→ PROBLEM STATEMENT
Quote the entries below from the line with "ordered Sn0.25Ge0.75S, Pm, -, HSE06@PBE, theoretical" through the line with "lead cadmium sulfide", both ends included, and only those lines.

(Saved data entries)

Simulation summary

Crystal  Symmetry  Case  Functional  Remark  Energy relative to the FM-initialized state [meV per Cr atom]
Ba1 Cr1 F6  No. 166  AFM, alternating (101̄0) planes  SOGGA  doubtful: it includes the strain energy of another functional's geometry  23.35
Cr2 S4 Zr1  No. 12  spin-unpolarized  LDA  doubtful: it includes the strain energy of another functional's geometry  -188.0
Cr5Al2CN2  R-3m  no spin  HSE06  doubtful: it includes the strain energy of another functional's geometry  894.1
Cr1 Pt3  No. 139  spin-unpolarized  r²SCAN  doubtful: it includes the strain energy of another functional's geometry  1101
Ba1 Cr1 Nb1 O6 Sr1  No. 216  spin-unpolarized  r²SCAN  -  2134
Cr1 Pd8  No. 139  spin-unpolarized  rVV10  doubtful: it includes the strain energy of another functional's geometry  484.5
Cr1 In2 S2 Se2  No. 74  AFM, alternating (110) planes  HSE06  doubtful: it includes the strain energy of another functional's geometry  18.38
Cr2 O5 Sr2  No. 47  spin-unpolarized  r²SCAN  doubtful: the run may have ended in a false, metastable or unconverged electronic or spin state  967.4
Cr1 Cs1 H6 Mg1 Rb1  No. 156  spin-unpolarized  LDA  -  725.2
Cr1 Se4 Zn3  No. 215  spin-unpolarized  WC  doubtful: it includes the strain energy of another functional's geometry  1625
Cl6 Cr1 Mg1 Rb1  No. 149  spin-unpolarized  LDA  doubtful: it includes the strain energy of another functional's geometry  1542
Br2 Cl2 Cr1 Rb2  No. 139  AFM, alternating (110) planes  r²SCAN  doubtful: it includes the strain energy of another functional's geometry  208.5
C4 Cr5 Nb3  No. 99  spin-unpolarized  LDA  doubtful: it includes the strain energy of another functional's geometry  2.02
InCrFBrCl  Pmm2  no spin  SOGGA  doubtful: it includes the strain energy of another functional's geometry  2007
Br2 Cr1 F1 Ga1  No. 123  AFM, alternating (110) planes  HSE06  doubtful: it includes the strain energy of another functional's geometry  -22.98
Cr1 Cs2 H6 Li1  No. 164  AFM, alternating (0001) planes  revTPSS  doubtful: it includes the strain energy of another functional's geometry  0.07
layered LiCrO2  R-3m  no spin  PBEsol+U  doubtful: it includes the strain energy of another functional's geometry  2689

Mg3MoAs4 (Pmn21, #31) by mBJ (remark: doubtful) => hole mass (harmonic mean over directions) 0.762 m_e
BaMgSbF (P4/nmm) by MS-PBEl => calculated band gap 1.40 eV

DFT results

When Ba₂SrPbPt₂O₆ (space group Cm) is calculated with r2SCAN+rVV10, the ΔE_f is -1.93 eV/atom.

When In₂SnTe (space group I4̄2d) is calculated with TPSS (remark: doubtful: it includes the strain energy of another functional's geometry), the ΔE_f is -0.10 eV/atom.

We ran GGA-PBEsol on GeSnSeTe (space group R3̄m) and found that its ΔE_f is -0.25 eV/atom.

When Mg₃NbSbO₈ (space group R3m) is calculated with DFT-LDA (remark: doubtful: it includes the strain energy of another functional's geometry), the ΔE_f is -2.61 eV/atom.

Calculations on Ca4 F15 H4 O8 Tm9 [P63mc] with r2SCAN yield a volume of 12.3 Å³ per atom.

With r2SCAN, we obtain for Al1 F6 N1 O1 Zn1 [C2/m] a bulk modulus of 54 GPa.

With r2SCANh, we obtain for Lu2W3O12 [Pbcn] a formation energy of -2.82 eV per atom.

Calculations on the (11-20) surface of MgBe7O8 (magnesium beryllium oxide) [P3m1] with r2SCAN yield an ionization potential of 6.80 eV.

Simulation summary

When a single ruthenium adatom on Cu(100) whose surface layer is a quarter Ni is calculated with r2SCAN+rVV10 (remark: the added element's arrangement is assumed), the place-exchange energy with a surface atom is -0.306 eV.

--

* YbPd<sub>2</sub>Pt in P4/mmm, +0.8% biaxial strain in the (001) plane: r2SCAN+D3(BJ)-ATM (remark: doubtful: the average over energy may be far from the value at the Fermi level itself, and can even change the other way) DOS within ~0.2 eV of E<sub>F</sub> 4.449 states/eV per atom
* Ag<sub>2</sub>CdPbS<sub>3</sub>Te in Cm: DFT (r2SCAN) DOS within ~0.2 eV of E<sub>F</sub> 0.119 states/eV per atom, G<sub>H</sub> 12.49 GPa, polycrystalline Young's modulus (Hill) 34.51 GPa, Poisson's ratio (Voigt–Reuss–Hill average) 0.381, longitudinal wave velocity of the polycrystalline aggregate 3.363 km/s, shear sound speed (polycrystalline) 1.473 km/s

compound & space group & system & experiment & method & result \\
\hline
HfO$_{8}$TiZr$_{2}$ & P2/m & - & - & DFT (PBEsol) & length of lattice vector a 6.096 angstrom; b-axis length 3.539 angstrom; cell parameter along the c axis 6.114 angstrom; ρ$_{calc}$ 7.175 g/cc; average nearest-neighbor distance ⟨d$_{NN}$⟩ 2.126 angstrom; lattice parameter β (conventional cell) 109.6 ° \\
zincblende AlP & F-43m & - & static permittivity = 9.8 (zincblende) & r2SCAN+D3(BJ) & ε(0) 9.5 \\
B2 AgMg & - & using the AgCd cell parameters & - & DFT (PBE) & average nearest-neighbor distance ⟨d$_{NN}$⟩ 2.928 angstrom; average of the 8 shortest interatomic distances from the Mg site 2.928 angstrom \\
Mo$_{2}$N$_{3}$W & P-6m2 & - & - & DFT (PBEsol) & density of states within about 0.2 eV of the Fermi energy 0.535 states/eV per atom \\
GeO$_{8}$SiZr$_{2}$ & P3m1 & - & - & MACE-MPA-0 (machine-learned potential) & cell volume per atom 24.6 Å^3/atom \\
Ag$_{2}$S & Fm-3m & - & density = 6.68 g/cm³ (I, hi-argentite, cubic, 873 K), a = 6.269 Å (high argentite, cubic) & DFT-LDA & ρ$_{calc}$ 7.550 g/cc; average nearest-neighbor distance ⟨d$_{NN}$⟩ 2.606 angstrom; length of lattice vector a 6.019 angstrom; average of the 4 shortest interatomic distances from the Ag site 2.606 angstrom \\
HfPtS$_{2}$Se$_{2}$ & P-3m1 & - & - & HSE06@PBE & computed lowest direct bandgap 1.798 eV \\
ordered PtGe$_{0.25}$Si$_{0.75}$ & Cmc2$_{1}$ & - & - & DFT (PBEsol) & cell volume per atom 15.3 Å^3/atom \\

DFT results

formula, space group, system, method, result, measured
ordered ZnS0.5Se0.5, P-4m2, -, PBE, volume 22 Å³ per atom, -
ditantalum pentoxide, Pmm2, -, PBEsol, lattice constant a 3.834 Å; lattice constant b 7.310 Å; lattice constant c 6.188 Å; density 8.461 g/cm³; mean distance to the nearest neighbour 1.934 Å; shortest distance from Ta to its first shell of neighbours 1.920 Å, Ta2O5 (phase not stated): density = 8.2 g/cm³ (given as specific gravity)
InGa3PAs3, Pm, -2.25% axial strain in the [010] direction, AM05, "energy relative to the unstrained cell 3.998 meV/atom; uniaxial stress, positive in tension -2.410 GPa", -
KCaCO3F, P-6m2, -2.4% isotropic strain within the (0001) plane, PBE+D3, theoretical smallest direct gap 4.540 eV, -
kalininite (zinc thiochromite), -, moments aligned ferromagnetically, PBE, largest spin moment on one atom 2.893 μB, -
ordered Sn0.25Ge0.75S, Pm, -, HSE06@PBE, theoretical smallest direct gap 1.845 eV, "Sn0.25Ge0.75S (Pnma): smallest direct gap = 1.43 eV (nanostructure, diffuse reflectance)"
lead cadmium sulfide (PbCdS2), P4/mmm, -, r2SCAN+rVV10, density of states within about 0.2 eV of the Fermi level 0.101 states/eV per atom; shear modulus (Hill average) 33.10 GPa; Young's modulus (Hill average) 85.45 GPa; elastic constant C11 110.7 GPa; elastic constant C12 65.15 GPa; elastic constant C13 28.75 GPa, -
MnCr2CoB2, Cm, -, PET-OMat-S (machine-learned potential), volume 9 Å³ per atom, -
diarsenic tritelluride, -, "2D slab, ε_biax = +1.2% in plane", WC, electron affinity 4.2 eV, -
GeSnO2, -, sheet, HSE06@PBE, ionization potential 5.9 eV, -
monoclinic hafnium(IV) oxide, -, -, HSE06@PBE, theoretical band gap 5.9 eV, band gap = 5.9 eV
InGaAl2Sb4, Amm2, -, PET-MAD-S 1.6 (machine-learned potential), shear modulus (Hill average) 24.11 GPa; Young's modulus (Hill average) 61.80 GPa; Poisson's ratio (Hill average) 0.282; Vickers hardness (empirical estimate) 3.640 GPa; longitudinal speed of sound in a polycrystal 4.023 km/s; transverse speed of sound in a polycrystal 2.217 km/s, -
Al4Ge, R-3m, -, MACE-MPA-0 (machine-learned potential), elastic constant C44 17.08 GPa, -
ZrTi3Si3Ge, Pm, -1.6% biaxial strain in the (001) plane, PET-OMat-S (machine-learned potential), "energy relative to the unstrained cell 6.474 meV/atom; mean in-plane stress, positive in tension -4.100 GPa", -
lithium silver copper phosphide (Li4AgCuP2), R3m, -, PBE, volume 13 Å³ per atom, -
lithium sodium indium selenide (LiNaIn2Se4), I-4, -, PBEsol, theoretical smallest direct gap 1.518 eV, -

==

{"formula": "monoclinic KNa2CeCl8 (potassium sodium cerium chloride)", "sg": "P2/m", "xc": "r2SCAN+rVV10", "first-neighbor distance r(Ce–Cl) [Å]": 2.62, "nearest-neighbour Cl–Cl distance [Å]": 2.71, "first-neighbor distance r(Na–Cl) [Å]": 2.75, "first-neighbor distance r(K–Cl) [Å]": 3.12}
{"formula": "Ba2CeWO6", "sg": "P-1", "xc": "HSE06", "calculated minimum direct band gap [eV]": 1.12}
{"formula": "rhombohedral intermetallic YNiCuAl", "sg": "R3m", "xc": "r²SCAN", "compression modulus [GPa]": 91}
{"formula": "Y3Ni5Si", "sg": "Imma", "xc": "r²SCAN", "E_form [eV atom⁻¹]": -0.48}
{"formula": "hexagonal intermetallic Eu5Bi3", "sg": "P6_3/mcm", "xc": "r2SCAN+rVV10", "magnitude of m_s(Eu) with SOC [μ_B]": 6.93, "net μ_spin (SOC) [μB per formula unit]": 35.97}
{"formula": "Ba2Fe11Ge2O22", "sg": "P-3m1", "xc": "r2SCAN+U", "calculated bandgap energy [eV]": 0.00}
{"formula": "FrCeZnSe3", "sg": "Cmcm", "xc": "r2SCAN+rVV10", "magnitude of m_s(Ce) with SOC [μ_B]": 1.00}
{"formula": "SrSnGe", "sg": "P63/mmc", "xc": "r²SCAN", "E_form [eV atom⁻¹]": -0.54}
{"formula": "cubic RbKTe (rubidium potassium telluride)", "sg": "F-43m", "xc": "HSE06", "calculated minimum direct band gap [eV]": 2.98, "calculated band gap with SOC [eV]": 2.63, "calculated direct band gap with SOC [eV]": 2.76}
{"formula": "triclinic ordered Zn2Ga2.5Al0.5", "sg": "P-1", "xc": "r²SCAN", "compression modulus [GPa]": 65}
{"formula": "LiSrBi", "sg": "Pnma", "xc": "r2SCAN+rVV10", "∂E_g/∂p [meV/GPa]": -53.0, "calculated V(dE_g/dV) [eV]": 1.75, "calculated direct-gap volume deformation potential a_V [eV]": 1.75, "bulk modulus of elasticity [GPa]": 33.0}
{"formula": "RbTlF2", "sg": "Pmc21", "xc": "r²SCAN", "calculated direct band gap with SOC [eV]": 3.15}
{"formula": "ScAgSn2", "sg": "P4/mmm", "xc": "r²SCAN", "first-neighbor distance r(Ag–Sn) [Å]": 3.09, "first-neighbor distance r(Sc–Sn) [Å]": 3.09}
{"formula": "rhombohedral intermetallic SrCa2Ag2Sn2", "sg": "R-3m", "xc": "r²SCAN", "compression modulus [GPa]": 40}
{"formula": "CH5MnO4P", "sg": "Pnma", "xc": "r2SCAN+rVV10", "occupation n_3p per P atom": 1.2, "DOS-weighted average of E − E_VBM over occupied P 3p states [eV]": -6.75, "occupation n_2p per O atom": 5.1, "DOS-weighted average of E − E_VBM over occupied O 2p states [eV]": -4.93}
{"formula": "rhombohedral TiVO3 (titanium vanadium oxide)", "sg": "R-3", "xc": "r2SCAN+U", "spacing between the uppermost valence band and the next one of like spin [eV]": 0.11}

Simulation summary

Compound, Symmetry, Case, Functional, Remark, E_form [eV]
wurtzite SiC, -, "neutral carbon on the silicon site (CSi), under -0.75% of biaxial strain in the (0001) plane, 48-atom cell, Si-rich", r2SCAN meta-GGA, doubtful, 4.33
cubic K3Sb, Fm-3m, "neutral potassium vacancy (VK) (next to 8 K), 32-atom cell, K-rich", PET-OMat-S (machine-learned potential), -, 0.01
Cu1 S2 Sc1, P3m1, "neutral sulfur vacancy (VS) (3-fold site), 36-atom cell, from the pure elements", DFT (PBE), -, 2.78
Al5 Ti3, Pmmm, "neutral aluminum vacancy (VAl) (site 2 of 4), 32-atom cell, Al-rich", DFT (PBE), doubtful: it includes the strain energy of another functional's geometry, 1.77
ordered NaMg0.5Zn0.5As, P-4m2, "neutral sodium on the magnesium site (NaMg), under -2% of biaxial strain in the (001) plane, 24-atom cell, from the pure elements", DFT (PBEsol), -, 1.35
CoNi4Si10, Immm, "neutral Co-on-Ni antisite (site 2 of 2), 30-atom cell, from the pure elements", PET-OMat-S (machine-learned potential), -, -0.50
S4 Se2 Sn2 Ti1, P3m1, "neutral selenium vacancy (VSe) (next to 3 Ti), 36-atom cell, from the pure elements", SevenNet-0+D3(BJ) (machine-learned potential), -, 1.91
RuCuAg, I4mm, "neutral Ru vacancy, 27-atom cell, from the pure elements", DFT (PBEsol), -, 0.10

→ EXERCISE OUTPUT
ordered Sn0.25Ge0.75S, Pm, -, HSE06@PBE, theoretical smallest direct gap 1.845 eV, "Sn0.25Ge0.75S (Pnma): smallest direct gap = 1.43 eV (nanostructure, diffuse reflectance)"
lead cadmium sulfide (PbCdS2), P4/mmm, -, r2SCAN+rVV10, density of states within about 0.2 eV of the Fermi level 0.101 states/eV per atom; shear modulus (Hill average) 33.10 GPa; Young's modulus (Hill average) 85.45 GPa; elastic constant C11 110.7 GPa; elastic constant C12 65.15 GPa; elastic constant C13 28.75 GPa, -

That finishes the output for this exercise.